Generally, when you say someone is ’embroidering a tale’ you mean they are adding details to the story that may not strictly be true, but I assure you the details of this story are quite true and the embroidery is, literally, embroidery.  With a needle and thread.  And hoops and scissors and needlebooks and all the accoutrements one collects for a hobby like this, but I digress.  This story is about why I started a collection of embroidered kitchen towels to celebrate the seasons of the year and here they are:

Why?  To display on this cutting board:

Like this:

And now for the tale, but it’s a bit of a shaggy dog of a teacher tale, I warn you, and it requires some setup that goes back a ways in time.  I’ll be as brief as I can.  

When our son James started high school, he and I went to collect his schedule it seemed to have an error because it placed him in both Algebra and Geometry in his first semester.  I asked the guidance counselor if that was correct because I’d thought those 2 courses needed to be in sequence and that Algebra was a prerequisite for Geometry.  It seemed like a lot of math for a first-semester freshman in high school to take on all at once and James said he didn’t think he’d signed up the previous spring for 2 math classes at once but he wasn’t sure.  The harried counselor took one look at the printed schedule and said, “Oh no, no, no, that’s not right…here we’ll just leave him in Algebra and sub in Wood Shop for Geometry, here you go!”   And she handed the marked up schedule back to us and turned to the next parent/child duo in line to get their schedule confirmed.  Wait, what?  WOOD SHOP?  I turned to James and asked, “Is this okay with you?”  He shrugged and said something like, “Sure, I guess.”  If I’d had more than 10 seconds to think about it, I’d have insisted they leave the schedule intact because he was more than capable of studying high school Algebra and Geometry at the same time, but we’d been summarily dismissed and I figured learning to use wood working tools was probably a good thing for a young boy who spent most of his time reading and noodling on his computer.  

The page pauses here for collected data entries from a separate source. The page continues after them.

crystal & functional & remark & Gibbs adsorption energy within the harmonic approximation at 200 °C and 10 Pa [eV] & Gibbs adsorption energy within the harmonic approximation at 300 °C and 10 Pa [eV] & Gibbs adsorption energy within the harmonic approximation at 400 °C and 10 Pa [eV] \\
\hline
MoOI₂_ads on molybdenum (111) & r2SCAN+rVV10//rev-vdW-DF2 & the same calculation in rev-vdW-DF2 missed its lab check on binding energies; a bond is so stretched that an adsorbate may be little more than its pieces & -6.21 & -5.90 & -5.60 \\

DFT results

Formula & Theory & Remark & Transition-state energy relative to the adsorbed reactant [eV] \\
\hline
dissociation step *Hf(HBr)(NH) → *Hf(NH) + *HBr on the (100) facet of HfN terminated by both Hf and N & RPBE//rev-vdW-DF2 & the program warned about an electronic state; a pose with a barely broken bond is lower; a lower path, on which other bonds change too, may exist; a reactant or product has no intact minimum & 0.76 \\
reaction cyclo[CH(SiCl)CHCHCHCH]* → cyclo[CH(Si)CHCHCHCH]* + Cl* on Si-terminated NbSi$_{2}$(10-12) & RPBE//rev-vdW-DF2 & the barrier may be too low, as DFT didn't follow the whole path & 0.36 \\
the reaction CH3C(C)NH* → CH3CNH* + C* on Rh(111) & RPBE//rev-vdW-DF2 & - & 0.90 \\
dissociation step *CHCHCHCCH → *CHCHCHC + *CH on the (100) facet of CoSi terminated by both Co and Si & RPBE//rev-vdW-DF2 & - & 1.20 \\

Simulation summary

tetragonal Nb4Co4Si7(110) surface [I4/mmm], outermost layer a half layer of Si, subsurface Si
functional: r2SCAN meta-GGA
work function Φ: 4.92 eV

tetragonal Ru2Al3 [I4/mmm], neutral vacant Al site, Wyckoff 4e, x = 0, y = 0, z = 0.19, aluminum-rich growth conditions
functional: r2SCAN meta-GGA
ΔE_f: 3.26 eV

B-Nb2O5 [C2/c], Cl on O's site, site 8f at 0.11 0.45 0.97
functional: HSE06 hybrid DFT
remark: further charges may be stable
charge-state transition level (+1/0) referenced to the VBM: 3.50 eV
charge-state transition level (+1/0) under the CBM: 0.60 eV

tetragonal TlCu4S3(001) surface [P4/mmm], outermost layer a half layer of Tl, subsurface S
functional: r2SCAN meta-GGA
isotropic part of the surface stress tensor (positive for tension): 0.2 N/m

zinc-blende GaSb [F-43m], vacancy of Sb next to interstitial H
functional: HSE06 hybrid DFT
remark: v_Sb–H_i(-1) can rearrange into a lower defect; v_Sb–H_i can rearrange into a lower defect
total magnetic moment in charge state -1: 1 Bohr magnetons

cubic aluminium nitride [Fm-3m], substitutional Ti on the Al site, at the allowed chemical potentials that minimize its formation energy
functional: r²SCAN with HSE06 band edges
formation energy for E_F in the middle of the band gap: 1.81 eV

Ruddlesden–Popper Ba3Zr2O7(001) surface, outermost layer O, subsurface Ba, from the bulk band edges
functional: r2SCAN meta-GGA
ionisation energy: 4.05 eV

orthorhombic MgBeO2(100) surface [Pna21], outermost layer MgO, subsurface Be, from the bulk band edges
functional: HSE06 hybrid DFT
ionisation energy: 6.81 eV

hexagonal Y3CoAlS7(10-10) surface [P63], outermost layer a half layer of Co, subsurface S, S, S, Y, Y, S, AlS, Y, S, S, S, S, Y, AlS, S, Y, Y, S, S, S and 2 Co
functional: r2SCAN meta-GGA
Co magnetic moment (topmost sites, within atomic spheres): 2.15 Bohr magnetons

tetragonal Sc2Pt2In(100) surface [P4/mbm], outermost layer a half layer of In, subsurface Pt
functional: r2SCAN meta-GGA
isotropic part of the surface stress tensor (positive for tension): 1.5 N/m

FeCo6Al5 [Cmmm], neutral Co vacancy, site 8n at 0 0.17 0.25, Co-rich
functional: r2SCAN meta-GGA
ΔE_f: 1.52 eV

monoclinic C3H5LiO4(11-2) surface [P21/c], outermost layer H (out of Li2H5CO), subsurface Li2H4CO (out of Li2H5CO) and HO3, from the bulk band edges
functional: HSE06 hybrid DFT
EA: 0.74 eV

First-principles data

Formula  Symmetry  Case  Theory  Result
CdHfSiO$_5$  C2/c  -  DFT-PBEsol  ΔH$_f$ -2.72 eV per atom
HfZrSi$_2$O$_8$  P$\bar{4}$2m  cell parameters taken from HfZrTi$_2$O$_8$  DFT-r2SCAN  median optical transition energy E$_{med}$ 8.900 eV
V$_6$RuPd  Pm$\bar{3}$  -  DFT (LDA)  calculated band-gap energy 0.00 eV
Mn$_2$PdAuSb$_2$  P$\bar{4}$m2  -  DFT-HSE06  magnetic moment 1.53 μB/atom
Simulation summary

ZnZrO3 (zinc zirconate) in R3c, (11-20) surface plane, film 5.3 angstroms in thickness by PBEsol → γ_surf 1.28 J m⁻²
In6PSb5 in P-3m1, (10-10) surface plane, film 7.3 angstroms in thickness by PBE → γ_surf 0.29 J m⁻²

individual Cu ad-atom on Cu(111) whose topmost layer has one in four atoms replaced by Si by transition-state theory on RPBE with r2SCAN+rVV10's prefactor (remark: not checked against measurements; the added element's arrangement is assumed) => single-path hopping rate in the most favorable direction at 25 °C 1.9e+08 s⁻¹, single-path hopping rate in the most favorable direction at 100 °C 1.3e+09 s⁻¹, single-path hopping rate in the most favorable direction at 250 °C 1.1e+10 s⁻¹, single-path hopping rate in the most favorable direction at 400 °C 3.7e+10 s⁻¹
single B adatom on the Ru(0001) surface by transition-state theory on RPBE with r2SCAN+rVV10's prefactor (remark: the same calculation in r2SCAN+rVV10 missed its lab check on barriers) => single-path hopping rate in the most favorable direction at 25 °C 42000 s⁻¹, single-path hopping rate in the most favorable direction at 100 °C 2e+06 s⁻¹, single-path hopping rate in the most favorable direction at 250 °C 1.7e+08 s⁻¹, single-path hopping rate in the most favorable direction at 400 °C 1.9e+09 s⁻¹
single Ru adatom on the Co(101̄0) surface by transition-state theory on r2SCAN+rVV10 with RPBE's prefactor (remark: this method missed its lab check on barriers; only a scale, as the barrier is under 3 kT) => single-path hopping rate in the most favorable direction at 250 °C 2.1e+11 s⁻¹, single-path hopping rate in the most favorable direction at 400 °C 3.7e+11 s⁻¹
isolated Mo adatom on a pseudomorphic Nb monolayer on W(110) by transition-state theory on r2SCAN+rVV10 (remark: not checked against measurements; the added element's arrangement is assumed) => single-path hopping rate in the most favorable direction at 25 °C 1.1e+07 s⁻¹, single-path hopping rate in the most favorable direction at 100 °C 1.3e+08 s⁻¹, single-path hopping rate in the most favorable direction at 250 °C 2e+09 s⁻¹, single-path hopping rate in the most favorable direction at 400 °C 9.2e+09 s⁻¹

At the r²SCAN+rVV10 level, Br6 Cu1 S2 (space group P-1) shows a magnetic moment of 0.00 μB per atom.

A little more background is required.  The high school had just hired a new Ag/Shop teacher, a Mr. Butters, who was purported to be an expert in farm mechanics and shop with many years of real world experience.  No amount of real world experience in any field can prepare one for the pressure cooker of the high school classroom environment and poor Mr. Butters was no match for the students in his shop class.  James came home day after day with stories about the misadventures of Mr. Butters, but the ones pertinent to the story at hand are as follows.  There were lockers for the woodshop students in which they were to store their projects in progress, but locks were not allowed.   There was a final project assigned: a laminated cutting board.  Each day, James would cut the wood he needed to make his cutting board and place the wood in his unlocked locker.  The next day he would go back and his wood would have been stolen and he’d cut the required pieces again.  This continued until there was no more wood left and he still hadn’t made his cutting board.  So he went to the scrap wood pile and scrounged enough pieces of scrap wood  to make a cutting board that was an exact replica of the one that was assigned, only smaller in every dimension (a real life Geometry problem if ever there was one…) and Mr. Butters took one look at the finished project and said, “It’s not the right size,” and gave him a low grade on that assignment, which brought his semester grade for wood shop down to a C because it was the final and most important project.  Later that year after I’d gotten to know the principal and was meeting with him in his office on a completely different subject I did tell him the story and said, “There goes James’ chance at Valedictorian…”  thinking it was a pretty good joke.  And indeed, he DID miss being Valedictorian four years later by a very few grade points, which was just fine by him since he didn’t want to give the Valedictory address anyway and his nearly perfect SAT scores secured his place at his college of choice.  All’s well that end’s well, although Mr. Butters was summarily dismissed at the end of the next year.

Now, this cutting board became a decorative fixture in my kitchen because James had made it and given it to me and it was a reminder of a very funny story and a visual aid should I care to tell the story of how James, our National Merit Scholar, was graded down and got a C in wood shop for figuring out how to shrink the cutting board pattern to accommodate the scraps of wood left to him after he’d cut pieces for nearly everyone else in the class at the proper dimensions.  All for the lack of a lock on his woodshop locker!  But then, I came into my kitchen one morning and found someone had USED the cutting board and made scratches on it!  Now that would not do at all.  I had to find a way to send a message that this cutting board was decorative only and never to be used.  So I looped an obviously decorative kitchen towel over it.  Then I got the idea that it would be fun to have a rotating seasonal display of embroidered kitchen towels.  And a collection was born.  And a cutting board saved.  And a family story memorialized.